On 15/07/2021 12:07, Daniel Vetter wrote:
On Thu, Jul 15, 2021 at 11:33:10AM +0100, Tvrtko Ursulin wrote:
On 15/07/2021 11:15, Matthew Auld wrote:
From: Chris Wilson chris@chris-wilson.co.uk
Jason Ekstrand requested a more efficient method than userptr+set-domain to determine if the userptr object was backed by a complete set of pages upon creation. To be more efficient than simply populating the userptr using get_user_pages() (as done by the call to set-domain or execbuf), we can walk the tree of vm_area_struct and check for gaps or vma not backed by struct page (VM_PFNMAP).
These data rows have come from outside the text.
B2BeC2 in #194
functional: DFT (r2SCAN)
computed band gap: 0.12 eV

Hf2N3O2Ta in #63
functional: hybrid DFT (HSE06)
computed band gap: 3.02 eV

rosiaite-type O6Sb2Sr
functional: an optimally tuned hybrid with spin-orbit coupling
computed band gap: 6.06 eV
lab value: band gap 5.0 eV (powder, optical)

Sr2PbSe3 in I4/mmm
functional: DD-r2SCANH with spin-orbit coupling
computed band gap: 1.57 eV

ordered Mg0.5Cd0.5O in #33
functional: hybrid DFT (HSE06)
computed band gap: 2.90 eV

Ba4O12Sn3Ti in #229
functional: hybrid DFT (HSE06)
computed band gap: 4.14 eV

O3W in #63
functional: hybrid DFT (HSE06)
computed band gap: 2.07 eV
lab value: O3W (phase not stated): band gap 2.7 eV (indirect, approximate)

As2AuY in #129
functional: r2SCAN+rVV10
computed band gap: 0.00 eV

Formula, Symmetry, Case, Functional, Average volume per atom [Å³/atom], lab value
Mo2SiC, Imm2, -, HSE06 hybrid DFT, 11.8, -
half-Heusler TiPdGe, -, -, DFT (PBEsol), 17.0, "TiPdGe (P-62m): volume = 15.52 Å³/atom (293 K, diffraction)"
Ga3B4P7, I-4m2, -, DFT (PBEsol), 14.9, -
InGaAl4N3P3, Cm, +1.5% axial strain in the [100] direction, r2SCAN meta-GGA, 15.9, -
DFT results

[r2SCAN+rVV10] FeNb2Te3S3 (space group Cm) (remark: doubtful: it includes the strain energy of another functional's geometry): energy of mixing from FeNb2S6 and FeNb2Te6 in the C2/m structure = 0.797 meV/atom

{"compound": "CrPaCl₆", "space_group": "C2/m", "method": "r2SCAN+U+rVV10", "magnetic moment [Bohr magnetons per atom]": 0.6}
{"compound": "AgAu₂Zn₅", "space_group": "I4/mmm", "method": "DFT (r2SCAN)", "worst-axis ρ0λ [×10⁻¹⁶ Ω m²]": 11.0}
{"compound": "Sr2Ag3", "space_group": "Cmcm", "method": "DFT (r2SCAN)", "Re(ε) at 633 nm": -8.0, "imaginary part of the dielectric constant at a wavelength of 633 nm": 11}
{"compound": "Er₂P₃N₇", "space_group": "P4̄2₁m", "method": "DFT (r2SCAN)", "cell volume per atom [Å3/atom]": 11}
{"compound": "Ba₂SrO₃", "space_group": "Immm", "method": "DFT (r2SCAN)", "incompressibility [GPa]": 80}
{"compound": "YRu₂BC", "space_group": "Cmcm", "method": "DFT (r2SCAN)", "carbon 2p band centre (filled states only, Fermi level at zero) [eV]": -4.39}
{"compound": "CrNiAl₁₂", "space_group": "Amm2", "method": "DFT (r2SCAN)", "Cr 3d projected DOS at the Fermi level (states/eV per Cr atom)": 0.74, "Ni 3d projected DOS at the Fermi level (states/eV per Ni atom)": 0.25, "Al 3p projected DOS at the Fermi level (states/eV per Al atom)": 0.17}
{"compound": "Ba₄AlSn₃", "space_group": "Pmm2", "method": "DFT (r2SCAN)", "stiffness matrix element C11 [GPa]": 58.6, "stiffness matrix element C12 [GPa]": 18.8, "stiffness matrix element C13 [GPa]": 13.0, "stiffness matrix element C22 [GPa]": 54.4, "stiffness matrix element C23 [GPa]": 18.1, "stiffness matrix element C33 [GPa]": 49.6}
{"compound": "RhSiTe3", "space_group": "R-3", "method": "r2SCAN+rVV10", "electric field gradient Vzz at Rh [×10²¹ V/m²]": 1.23, "quadrupole asymmetry parameter for rhodium": 0.00, "electric field gradient Vzz at Si [×10²¹ V/m²]": -3.25, "quadrupole asymmetry parameter for silicon": 0.00, "electric field gradient Vzz at Te [×10²¹ V/m²]": 32.6, "quadrupole asymmetry parameter for tellurium": 0.57}
{"compound": "Ca₃Mg₂Zn", "space_group": "P4/mmm", "method": "DFT (r2SCAN)", "electric field gradient Vzz at Mg [×10²¹ V/m²]": -0.13, "quadrupole asymmetry parameter for magnesium": 0.00, "modulus of the magnesium nuclear quadrupole coupling e²Qq/h [MHz]": 0.607, "highest ν_NQR(Mg) [MHz]": 0.182, "electric field gradient Vzz at Zn [×10²¹ V/m²]": -0.07, "quadrupole asymmetry parameter for zinc": 0.00}
{"compound": "Ba₃Zn₂In₉", "space_group": "Immm", "method": "DFT (r2SCAN)", "stiffness matrix element C11 [GPa]": 67.4, "stiffness matrix element C12 [GPa]": 34.6, "stiffness matrix element C13 [GPa]": 19.9, "stiffness matrix element C22 [GPa]": 53.9, "stiffness matrix element C23 [GPa]": 26.5, "stiffness matrix element C33 [GPa]": 61.1}
{"compound": "YNi5Zn7", "space_group": "Imm2", "method": "DFT (r2SCAN)", "cell volume per atom [Å3/atom]": 13}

At the GGA-PBEsol level, fluorite-type SnO2 (Fm-3m) (constrained to the ZrO2 lattice) (remark: doubtful: the gap is so narrow that the bands may be inverted) shows a hole effective mass mh* harmonically averaged over directions of 1.046 m_0.
At the LDA level, Na2TiMoO6 (R3) (-3% biaxial strain in the (0001) plane) shows a volume per atom of 10.5 Å^3/atom.
At the PET-OMat-S (machine-learned potential) level, fcc Fe (Fm-3m) (remark: not the ground state) shows a volume per atom of 10.3 Å^3/atom. In the lab, it shows a volume of 11.89 Å³/atom (diffraction).
At the LDA level, CaMnSnO4 (Imma) shows a magnetic moment per atom of 0.69 μB per atom.
At the GGA-PBE level, ordered Ba0.5Ca0.5HfO3 (I-42m) shows a volume per atom of 14.0 Å^3/atom.
According to GGA-PBEsol, MgGeSb2 (R3m) has a volume per atom of 31.5 Å^3/atom.
According to GGA-PBEsol, MgSnPbBr6 (P312) (at 6 GPa) has a calculated band gap of 1.51 eV.
At the PBE+SOC level, Nb4VC2N3 (P-6m2) (-0.75% uniaxial strain parallel to [11-20]) shows an electronic density of states near the Fermi level (within about 0.2 eV) of 0.485 states/eV per atom.
At the LDA level, In2AlAs2Sb (P3m1) shows a bulk modulus B of 59 GPa.
At the rev-vdW-DF2 level, TaMoSe4 (P-6m2) (-0.8% uniaxial strain parallel to [11-20]) shows a volume per atom of 21.2 Å^3/atom.
According to GGA-PBE, ordered In0.5Al0.5P0.5As0.5 (R3m) ([1-100], [0001] shear strain component = +6.75%) (remark: without LO-TO splitting) has a top zone-centre optical mode of 372 1/cm.
At the PET-OMAD-S (machine-learned potential) level, Hf3SnO8 (Pmm2) shows a volume per atom of 11.1 Å^3/atom.
At the GGA-PBE level, GeVCSn (Pmm2) shows a volume per atom of 19.1 Å^3/atom.
According to LDA, Ag2VNbO6 (Fm-3m) has a hole effective mass mh* harmonically averaged over directions of 1.524 m_0.
At the GGA-PBEsol level, ordered In0.8Ga0.2P0.2As0.8 (R3m) (+1.2% uniaxial strain parallel to [0001]) shows an average transverse strain of -0.275 %.
According to GGA-PBE, laurite (RuS2) (-4.5% [111] uniaxial strain, lateral dimensions fixed) has a ΔE vs. the undeformed cell of 31.32 meV atom⁻¹ and a σ_uniaxial (tensile > 0) of -15.07 GPa.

Simulation summary

| Compound | Symmetry | System | Functional | Remark | Result |
|---|---|---|---|---|---|
| SrSc3HfInCON | Cmcm | - | r²SCAN | - | ΔEf -1.55 eV atom⁻¹ |
| Lu8Si4O19(O2) | P1 | - | r²SCAN | - | incompressibility 105 GPa |
| Zr2Cu3 | I4/mmm | - | r²SCAN | the magnetic order is undecided | magnetic moment per atom 0.00 Bohr magnetons per atom |
| PaVO5 | Pma2 | - | r²SCAN | - | energy cost of O2 loss 3.80 eV per molecule; relative mass loss Δm/m0 for the first O2 release step 1.5 % |
| LiTi2Ir | P4/nmm | - | PBEsol | the magnetic order is undecided | magnetic moment per atom 0.15 Bohr magnetons per atom |
| Ge17Se2 | R-3m | - | PBEsol | - | area-weighted mean surface energy from the Wulff construction 0.41 J/m^2; fraction of the Wulff shape covered by the predominant {hkl} family 68 %; Wulff shape flatness 4.06; elongation of the crystal's equilibrium form 1; formation energy of a 5-nanometer particle 0.087 eV atom⁻¹ |
| BeZnGa2As2Te2 | P2221 | (021) surface | r²SCAN | - | surface energy per unit area 0.53 J/m^2 |
| UZrN2 | R-3m | - | r²SCAN | - | area-weighted mean surface energy from the Wulff construction 1.63 J/m^2; fraction of the Wulff shape covered by the predominant {hkl} family 90 %; Wulff shape flatness 1; elongation of the crystal's equilibrium form 1.06; formation energy of a 5-nanometer particle -1.590 eV atom⁻¹ |
| RbZn3RhSe5 | R3m | - | HSE06 | - | atomic volume 23.5 Å^3/atom |
| Na2FeAlO4 | Pc | (10-1) surface | r2SCAN+U | - | surface energy per unit area 1.26 J/m^2 |
| Mg2WPt9 | P4/mmm | (001) slab | r²SCAN | - | surface energy per unit area 2.06 J/m^2 |
| AuBe5-type HfNi5 | - | - | r²SCAN | - | mean energy for a set of vacant lattice sites 1.97 eV |
| KNbTe2 | P63/mmc | (10-11) slab | r2SCAN+rVV10 | - | surface energy per unit area 0.54 J/m^2 |
| Pb3HfO8 | P2 | - | HSE06 | - | calculated Eg 1.78 eV |
| Pt8Al | I4/mmm | - | r²SCAN | - | atomic volume 15.0 Å^3/atom |
| Rb16B8O21 | P1 | - | HSE06 | - | atomic volume 17.8 Å^3/atom |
Computed values

When amorphous Pb0.5Nb0.27Hf0.23O1.64 is calculated with r2SCAN meta-GGA (remark: a learned potential made the glass), the εs is 20.8.
When amorphous Ge0.4Se0.34As0.26 is calculated with r2SCAN meta-GGA (remark: a learned potential made the glass), the εs is 18.6.
When amorphous hafnium zirconium oxide (Zr/(Hf+Zr) = 0.19) is calculated with r2SCAN meta-GGA (remark: a learned potential made the glass), the εs is 20.5.
We ran r2SCAN meta-GGA on amorphous Nb0.57Zr0.31Ta0.12O2.34 (remark: a learned potential made the glass) and found that its εs is 20.6.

Calculated properties

We ran r²SCAN on Al2InF9 [#150] and found that its ε∞ (r2SCAN) is 2.02.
Computed values

* Cd2SnS3 (Immm): PBEsol formation energy -0.52 eV atom⁻¹
* lanthanum gadolinium aluminum telluride La<sub>2</sub>GdAl<sub>3</sub>Te<sub>6</sub> (P1): PBEsol average nearest-neighbor distance around Gd (CN = 9) 3.190 Å
* intermetallic ZrNi<sub>4</sub>In (F-43m): r²SCAN room-temperature resistivity 44.6 μΩ cm
* intermetallic TiMg<sub>2</sub> (P6/mmm): BEEF-vdW elastic stiffness c13 24.97 GPa, elastic stiffness c33 113.4 GPa, elastic stiffness c44 18.28 GPa, Poisson's ratio (Hill) 0.276, polycrystalline longitudinal elastic wave velocity v<sub>l</sub> 6.078 km s⁻¹, speed of sound (shear waves, polycrystal) 3.381 km s⁻¹
* L10 ZnPt (P4/mmm): HSE06 lowest q = 0 optical phonon frequency ν<sub>opt</sub> (minus sign if imaginary) 157.3 cm⁻¹
* LiGeP (P3m1): LDA electron effective mass 0.41 m0
* gadolinium copper oxide GdCuO<sub>2</sub> (P6<sub>3</sub>/mmc), under an applied pressure of 1.5 GPa: PBEsol volumetric change -1.210 %
* intermetallic BaRh<sub>2</sub>Zn (R-3m): PBEsol lowest q = 0 optical phonon frequency ν<sub>opt</sub> (minus sign if imaginary) 42.99 cm⁻¹
* ruthenium boride RuB<sub>2</sub> (Pmmn), +1% isotropic strain within the (100) plane: r²SCAN theoretical energy band gap 0.00 eV; vs experiment: unstrained RuB2 (orthorhombic layered, puckered boron honeycomb, Pmmn): band gap = 0 eV (metallic, no gap)
* CuAgCdSnSe<sub>4</sub> (I-4): HSE06 theoretical energy band gap 0.59 eV
* cesium rubidium sulfide CsRb<sub>3</sub>S<sub>2</sub> (P-4m2): rMS-RPBEl V/N 44.3 Å^3/atom
* potassium beryllium oxide K<sub>2</sub>BeO<sub>2</sub> (I4/mmm): BEEF-vdW (remark: without LO-TO splitting) highest phonon wavenumber at q = 0 (without LO–TO splitting) 1398 cm⁻¹
* GeS<sub>2</sub> (P3<sub>1</sub>21), -0.75% isotropic strain within the (0001) plane: PBEsol lowest q = 0 optical phonon frequency ν<sub>opt</sub> (minus sign if imaginary) 54.67 cm⁻¹
* MnIn (P6/mmm), +1% uniaxial strain along [11-20]: r²SCAN magnetic moment per atom 1.84 μ_B/atom
* cesium beryllium phosphide CsBe<sub>4</sub>P<sub>3</sub> (P4/mmm): r²SCAN unit-cell parameter a 3.679 Å, lattice constant c 10.11 Å, theoretical density 3.179 g/cm^3, mean nearest-neighbor separation 2.363 Å, shortest Be nearest-neighbour distance 2.162 Å, maximum distance from Be to its first-shell neighbors 2.801 Å
* titanium tungsten niobium carbide Ti<sub>2</sub>WNbC<sub>4</sub> (P4mm): r²SCAN formation energy -0.69 eV atom⁻¹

First-principles data

crystal; space group; case; method; result; lab value
zinc-blende GaP; F-43m; -; GW (G0W0 from PBE); computed minimum vertical band gap 2.427 eV; smallest direct gap = 2.88 eV (0 K)
monoclinic GeNi3PtSi3; Pm, No. 6; (010)-plane biaxial strain: +4.5%, cell clamped out of plane; PET-MAD-S 1.6 (machine-learned potential); "ΔE vs. the undeformed cell 53.11 meV/atom; mean in-plane normal stress in the tension-positive convention 13.28 GPa"; -
orthorhombic ordered Mg0.25Cd0.25Zn0.5O; Amm2, No. 38; -; PBE; electron effective mass m* 0.18 mₑ; -
rhombohedral HgNa4P2; R-3m, No. 166; -; r2SCAN; "a 4.978 Å; c 25.55 Å; density ρ 3.222 g/cm3; mean nearest-neighbour distance 2.688 Å"; a = 5.008, c = 25.447 Å (diffraction)
hexagonal NTa; P6_3mc, No. 186; -; PET-OMAD-S (machine-learned potential); mean atomic volume 12.8 Å3/atom; NTa (P6/mmm): volume = 11.28 Å³/atom (diffraction)
rhombohedral O3SrZr; R3m, No. 160; -; SevenNet-l3i5+D3(BJ) (machine-learned potential); mean atomic volume 14.6 Å3/atom; O3SrZr (Pnma): volume = 13.79 Å³/atom (diffraction)
monoclinic MgO4Sn3; Cm, No. 8; -; PBE0@PBE; computed minimum vertical band gap 2.670 eV; -
rhombohedral Al2BiO6Sc; R3, No. 146; uniaxially strained by +1.6% along [0001]; PBE; "reciprocal of the direction-averaged inverse hole effective mass 1.810 mₑ; ΔE vs. the undeformed cell 1.576 meV/atom; longitudinal stress in uniaxial tension (+) or compression (−) 3.293 GPa"; -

Simulation summary

CaMg (space group Pm-3m, No. 221)
functional: AM05
calculated energy band gap: 0.00 eV

AgCdCl₆NaPb (space group R3, No. 146)
functional: HSE06
calculated energy band gap: 4.39 eV

Cu₄MgTi (space group F-43m, No. 216)
functional: PBEsol
remark: without LO-TO splitting
highest optical phonon frequency at Γ: 347 cm-1

ordered In₀.₅Al₀.₅S (space group C2, No. 5)
functional: PBEsol
hole conductivity effective mass (directional harmonic mean): 1.193 m0
G_H: 8.03 GPa
E_VRH: 18.39 GPa
Poisson's ratio (Voigt–Reuss–Hill average): 0.145
longitudinal sound velocity v_l (polycrystalline): 2.399 km s⁻¹
S-wave velocity of the polycrystalline material: 1.545 km s⁻¹

InGa2N2Sb (space group Imm2)
functional: r²SCAN
mean atomic volume: 19.2 Å³ per atom

TiMoN2 (space group Pnnm)
functional: HSE06
calculated energy band gap: 0.00 eV

Al₂CuPtTi₂ (space group P-6m2, No. 187)
functional: PBEsol
in-plane ρ_0 × λ (⊥ c): 24.23 10⁻¹⁶ Ω m²
c-axis resistivity–mean free path product: 4.635 10⁻¹⁶ Ω m²
Poisson's ratio (Voigt–Reuss–Hill average): 0.324
longitudinal sound velocity v_l (polycrystalline): 5.507 km s⁻¹
S-wave velocity of the polycrystalline material: 2.811 km s⁻¹
Θ_D (elastic): 382.8 K

AlNiPdTi (space group F-43m, No. 216)
functional: r2SCAN+rVV10
formation energy: -0.67 eV per atom

Fe5Ni (space group P4/mmm), -1.5% uniaxial strain along [001]
functional: HSE06
remark: not the ground state
net spin moment: 2.67 μB/atom

K2OsO2Br2Cl2 (space group Fmmm)
functional: LDA
highest zone-center phonon frequency of the computed cell: 939.5 cm-1

CaGe₄O₉ (space group C2, No. 5), +1% biaxial strain in the (010) plane, other dimensions held
functional: r²SCAN
total (electronic + ionic) dielectric constant: 11.8

Hf₂Ru₃Sn (space group P-3m1, No. 164)
functional: PBEsol
bulk modulus B: 217 GPa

The question is how to handle VM_MIXEDMAP which may be either struct page or pfn backed...
With discrete are going to drop support for set_domain(), so offering a way to probe the pages, without having to resort to dummy batches has been requested.
v2:
- add new query param for the PROPBE flag, so userspace can easily check if the kernel supports it(Jason).
- use mmap_read_{lock, unlock}.
- add some kernel-doc.
I think probing is too weak to be offered as part of the uapi. What probes successfully at create time might not be there anymore at usage time. So if the pointer is not trusted at one point, why should it be at a later stage?
Only thing which works for me is populate (so get_pages) at create time. But again with no guarantees they are still there at use time clearly documented.
Populate is exactly as racy as probe. We don't support pinned userptr anymore.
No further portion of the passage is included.